### AIM OF THE EXERCISE
Search the records for the word "states" and copy each line in which it appears.

### RECORDS

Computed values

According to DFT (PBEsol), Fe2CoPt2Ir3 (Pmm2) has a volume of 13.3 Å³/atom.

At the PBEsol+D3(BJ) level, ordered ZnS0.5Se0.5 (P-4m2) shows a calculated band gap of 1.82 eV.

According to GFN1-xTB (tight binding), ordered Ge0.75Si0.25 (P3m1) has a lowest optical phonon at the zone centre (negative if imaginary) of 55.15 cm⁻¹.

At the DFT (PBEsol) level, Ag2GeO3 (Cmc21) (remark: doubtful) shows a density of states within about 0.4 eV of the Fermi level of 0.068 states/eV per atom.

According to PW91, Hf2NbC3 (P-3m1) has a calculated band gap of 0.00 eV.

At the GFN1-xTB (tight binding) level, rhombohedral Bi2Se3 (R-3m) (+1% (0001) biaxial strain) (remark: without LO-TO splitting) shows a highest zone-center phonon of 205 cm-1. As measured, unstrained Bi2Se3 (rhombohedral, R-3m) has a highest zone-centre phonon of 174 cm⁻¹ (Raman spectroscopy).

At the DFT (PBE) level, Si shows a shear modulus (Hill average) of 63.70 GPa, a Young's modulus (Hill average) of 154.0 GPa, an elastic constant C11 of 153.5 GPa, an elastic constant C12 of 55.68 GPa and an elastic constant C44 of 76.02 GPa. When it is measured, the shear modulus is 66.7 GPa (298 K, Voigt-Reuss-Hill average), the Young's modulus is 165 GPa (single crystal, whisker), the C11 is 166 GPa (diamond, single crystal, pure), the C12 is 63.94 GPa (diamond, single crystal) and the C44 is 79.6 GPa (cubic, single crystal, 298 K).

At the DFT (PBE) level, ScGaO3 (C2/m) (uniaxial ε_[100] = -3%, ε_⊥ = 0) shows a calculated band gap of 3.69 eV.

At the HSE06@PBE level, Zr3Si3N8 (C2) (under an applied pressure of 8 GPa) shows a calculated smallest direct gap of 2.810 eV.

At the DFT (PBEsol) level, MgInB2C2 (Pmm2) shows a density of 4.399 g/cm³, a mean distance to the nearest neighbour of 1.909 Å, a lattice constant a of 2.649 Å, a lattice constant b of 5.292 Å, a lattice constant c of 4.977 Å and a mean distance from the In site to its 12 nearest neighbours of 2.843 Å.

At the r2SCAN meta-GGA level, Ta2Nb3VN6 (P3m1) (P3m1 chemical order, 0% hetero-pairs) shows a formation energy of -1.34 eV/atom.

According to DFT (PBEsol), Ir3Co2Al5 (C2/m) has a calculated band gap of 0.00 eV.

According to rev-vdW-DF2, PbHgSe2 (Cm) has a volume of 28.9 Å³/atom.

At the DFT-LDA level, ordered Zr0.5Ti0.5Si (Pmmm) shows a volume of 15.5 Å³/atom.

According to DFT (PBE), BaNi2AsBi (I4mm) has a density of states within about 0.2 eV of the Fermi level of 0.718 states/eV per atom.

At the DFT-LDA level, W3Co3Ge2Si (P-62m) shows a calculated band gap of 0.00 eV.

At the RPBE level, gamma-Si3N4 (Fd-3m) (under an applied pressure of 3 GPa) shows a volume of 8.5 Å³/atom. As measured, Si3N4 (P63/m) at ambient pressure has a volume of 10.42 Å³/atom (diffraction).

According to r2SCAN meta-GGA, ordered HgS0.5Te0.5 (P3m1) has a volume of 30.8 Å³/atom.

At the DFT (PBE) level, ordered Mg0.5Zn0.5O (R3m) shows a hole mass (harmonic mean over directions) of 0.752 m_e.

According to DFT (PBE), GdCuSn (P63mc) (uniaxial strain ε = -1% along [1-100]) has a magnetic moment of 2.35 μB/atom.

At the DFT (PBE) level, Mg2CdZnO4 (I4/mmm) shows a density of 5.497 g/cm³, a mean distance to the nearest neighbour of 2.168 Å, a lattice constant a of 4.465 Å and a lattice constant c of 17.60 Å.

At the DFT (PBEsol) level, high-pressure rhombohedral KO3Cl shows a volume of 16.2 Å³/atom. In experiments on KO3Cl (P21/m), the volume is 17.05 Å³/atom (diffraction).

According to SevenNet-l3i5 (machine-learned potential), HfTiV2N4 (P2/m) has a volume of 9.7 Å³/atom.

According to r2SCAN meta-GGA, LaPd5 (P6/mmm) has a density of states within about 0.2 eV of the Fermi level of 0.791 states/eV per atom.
--
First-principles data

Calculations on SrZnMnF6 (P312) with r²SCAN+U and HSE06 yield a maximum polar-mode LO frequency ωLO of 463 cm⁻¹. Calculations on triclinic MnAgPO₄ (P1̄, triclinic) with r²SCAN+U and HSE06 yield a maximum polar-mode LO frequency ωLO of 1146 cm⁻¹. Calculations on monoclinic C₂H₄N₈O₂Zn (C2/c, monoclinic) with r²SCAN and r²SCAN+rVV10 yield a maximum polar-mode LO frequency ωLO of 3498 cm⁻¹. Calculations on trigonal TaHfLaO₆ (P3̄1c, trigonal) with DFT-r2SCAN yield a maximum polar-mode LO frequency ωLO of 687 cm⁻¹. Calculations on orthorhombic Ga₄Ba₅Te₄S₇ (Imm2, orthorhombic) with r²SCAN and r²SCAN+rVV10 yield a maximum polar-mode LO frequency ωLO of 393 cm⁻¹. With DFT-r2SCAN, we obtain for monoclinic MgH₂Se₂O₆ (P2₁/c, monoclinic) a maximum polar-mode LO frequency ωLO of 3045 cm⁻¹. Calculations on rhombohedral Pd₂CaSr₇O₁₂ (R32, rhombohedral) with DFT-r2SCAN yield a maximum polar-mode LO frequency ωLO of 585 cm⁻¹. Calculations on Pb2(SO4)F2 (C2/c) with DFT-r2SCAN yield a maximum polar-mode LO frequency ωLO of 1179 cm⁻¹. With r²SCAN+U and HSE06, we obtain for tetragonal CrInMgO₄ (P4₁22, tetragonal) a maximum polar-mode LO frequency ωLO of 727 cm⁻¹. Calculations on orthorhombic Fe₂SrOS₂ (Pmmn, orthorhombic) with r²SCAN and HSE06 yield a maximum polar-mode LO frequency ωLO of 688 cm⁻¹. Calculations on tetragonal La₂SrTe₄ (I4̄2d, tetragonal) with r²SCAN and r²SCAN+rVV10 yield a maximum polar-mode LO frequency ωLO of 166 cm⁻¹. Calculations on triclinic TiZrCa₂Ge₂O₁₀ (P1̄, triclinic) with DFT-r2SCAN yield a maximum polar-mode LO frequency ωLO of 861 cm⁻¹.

### EXERCISE RESULT
At the DFT (PBEsol) level, Ag2GeO3 (Cmc21) (remark: doubtful) shows a density of states within about 0.4 eV of the Fermi level of 0.068 states/eV per atom.
According to DFT (PBE), BaNi2AsBi (I4mm) has a density of states within about 0.2 eV of the Fermi level of 0.718 states/eV per atom.
According to r2SCAN meta-GGA, LaPd5 (P6/mmm) has a density of states within about 0.2 eV of the Fermi level of 0.791 states/eV per atom.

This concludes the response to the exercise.